The ministry and NERV, which is largely comprised of economists and leaders of industry, have drawn up some 30 proposals for the Czech Republic to cope with four possible scenarios of economic development, including a “catastrophe” scenario whereby the eurozone would collapse and banks stop lending.
According to the daily Hospodářské noviny (HN), the proposed measures to be discussed at the beginning of next week include a further raise of some taxes, shortening the working week, and guaranteeing long-term cuts in government spending in order to achieve a balanced budget.
At the beginning of next year the government plans to amend the 2012 budget in line with a more accurate forecast of development of the Czech economy. Last week, Finance Minister Miroslav Kalousek (TOP 09), warned that if the eurozone collapses, the Czech Republic will have to fight for survival.
“A completely new era is upon us — [which will mean] the end of living on debt and more personal responsibility. We have to adapt our personal needs to this. The myth whereby the state can raise growth with debt is disappearing, [likewise the myth] that the economy must grow and the state must guarantee that growth,” HN cites Kalousek as saying.
Economist Tomáš Sedláček, the head of the NERV working group for public finances, says attempts to simulate the Czech economy with cash injections would not work because of its relatively small size and high dependence on exports. Similarly, Raiffeisenbank analyst and NERV member, Aleš Michl, told HN, “Stimulation measures won’t help.

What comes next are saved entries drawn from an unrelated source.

Simulation summary

rev-vdW-DF2 predicts that Li (Im-3m) (-1.2% uniaxial strain along [001]) has a density of states within about 0.2 eV of the Fermi level of 0.484 states/eV per atom, a mean Fermi velocity of 8.302 10⁵ m/s, an energy relative to the unstrained cell of -0.043 meV/atom and a uniaxial stress, positive in tension of 0.049 GPa.
GAM predicts that NaScH$_{4}$ (Cmcm, No. 63) has a lowest optical phonon at the zone centre (negative if imaginary) of -68.38 cm⁻¹, a mean electronic relative permittivity of 3.905 and a long-wavelength refractive index (mean over directions) of 1.976.
hybrid DFT (HSE06) gives Ca$_{2}$FeAgO$_{6}$ (R$\bar{3}$, No. 148) a calculated band gap of 0.00 eV.
DFT (PBEsol) predicts that LaVO$_{4}$ (I4$_{1}$/a, No. 88) has a density of 5.329 g/cm³, a mean distance to the nearest neighbour of 1.848 Å, a lattice constant a of 5.167 Å, a lattice constant c of 11.85 Å and a mean distance from the V site to its 4 nearest neighbours of 1.719 Å.
When MgO2 (Pa-3) is measured, the optical gap is 4.41 eV (nanostructure, UV-Vis absorption). hybrid DFT (HSE06) gives cubic MgO$_{2}$ a calculated smallest direct gap of 6.424 eV.
DFT (PBEsol) predicts that MgCd$_{4}$S$_{2}$Se$_{3}$ (R3m, No. 160) (uniaxial ε_[0001] = -4.5%, ε$_{⊥}$ = 0) has an energy relative to the unstrained cell of 14.52 meV/atom and a uniaxial stress, positive in tension of -3.946 GPa.
optB86b-vdW gives Ta$_{5}$Rh (P4/mmm, No. 123) a volume of 17.2 Å³ per atom.
DFT (PBEsol) predicts that BaAuAs (P-6m2) has an elastic constant C13 of 27.99 GPa, an elastic constant C33 of 83.14 GPa, an elastic constant C44 of 26.25 GPa, a Poisson's ratio (Hill average) of 0.271, a longitudinal speed of sound in a polycrystal of 3.472 km/s and a transverse speed of sound in a polycrystal of 1.945 km/s.
DFT (PBEsol) predicts that Sr$_{2}$Ca$_{2}$Mg$_{2}$Sb$_{3}$As (Cm, No. 8) has a hole mass (harmonic mean over directions) of 0.292 m_e, a shear modulus (Hill average) of 22.68 GPa, a Young's modulus (Hill average) of 56.30 GPa, a highest zone-centre vibration of the computed cell of 268.7 cm⁻¹, a Poisson's ratio (Hill average) of 0.241 and a longitudinal speed of sound in a polycrystal of 3.989 km/s.
MACE-MPA-0 (machine-learned potential) predicts that Na$_{2}$Sn$_{2}$O$_{5}$ (C2/m, No. 12) (remark: without LO-TO splitting) has a highest zone-center phonon frequency of 750 cm⁻¹.
DFT-LDA gives ZrSnC$_{2}$ (P3m1, No. 156) a volume of 15.9 Å³ per atom.
PET-OMat-S (machine-learned potential) predicts that CaAlSi (P4/nmm, No. 129) has a formation energy of -0.32 eV per atom.
SCAN+rVV10 gives In$_{2}$PbCl$_{2}$Br$_{2}$ (C2/m, No. 12) a formation energy of -1.03 eV per atom.
PET-OMat-S (machine-learned potential) predicts that HfPd2Ni (I4/mmm) has a volume of 15.2 Å³ per atom.
PET-OMat-S (machine-learned potential) gives MgZnSSe (Pmm2, No. 25) a mean lattice thermal conductivity at 300 K of 13.02 W/(m K) and a mean lattice thermal conductivity at 300 K with a single isotope of each element of 13.69 W/(m K).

Now it’s important to balance budgets and strengthen companies’ competitiveness.”
Jan Mládek, shadow finance minister with the main opposition center-left Social Democrats (ČSSD), disagrees with the assessment that stimulus measures would not help. “If the crisis deepens, growth measures will be essential,” he told HN.
The 2012 budget, which has been passed and the government intends to amend, counts on a growth rate of 2.5 percent of GDP. Last week Raiffeisenbank in its latest forecast said the Czech economy will retract by 1.2 percent next year.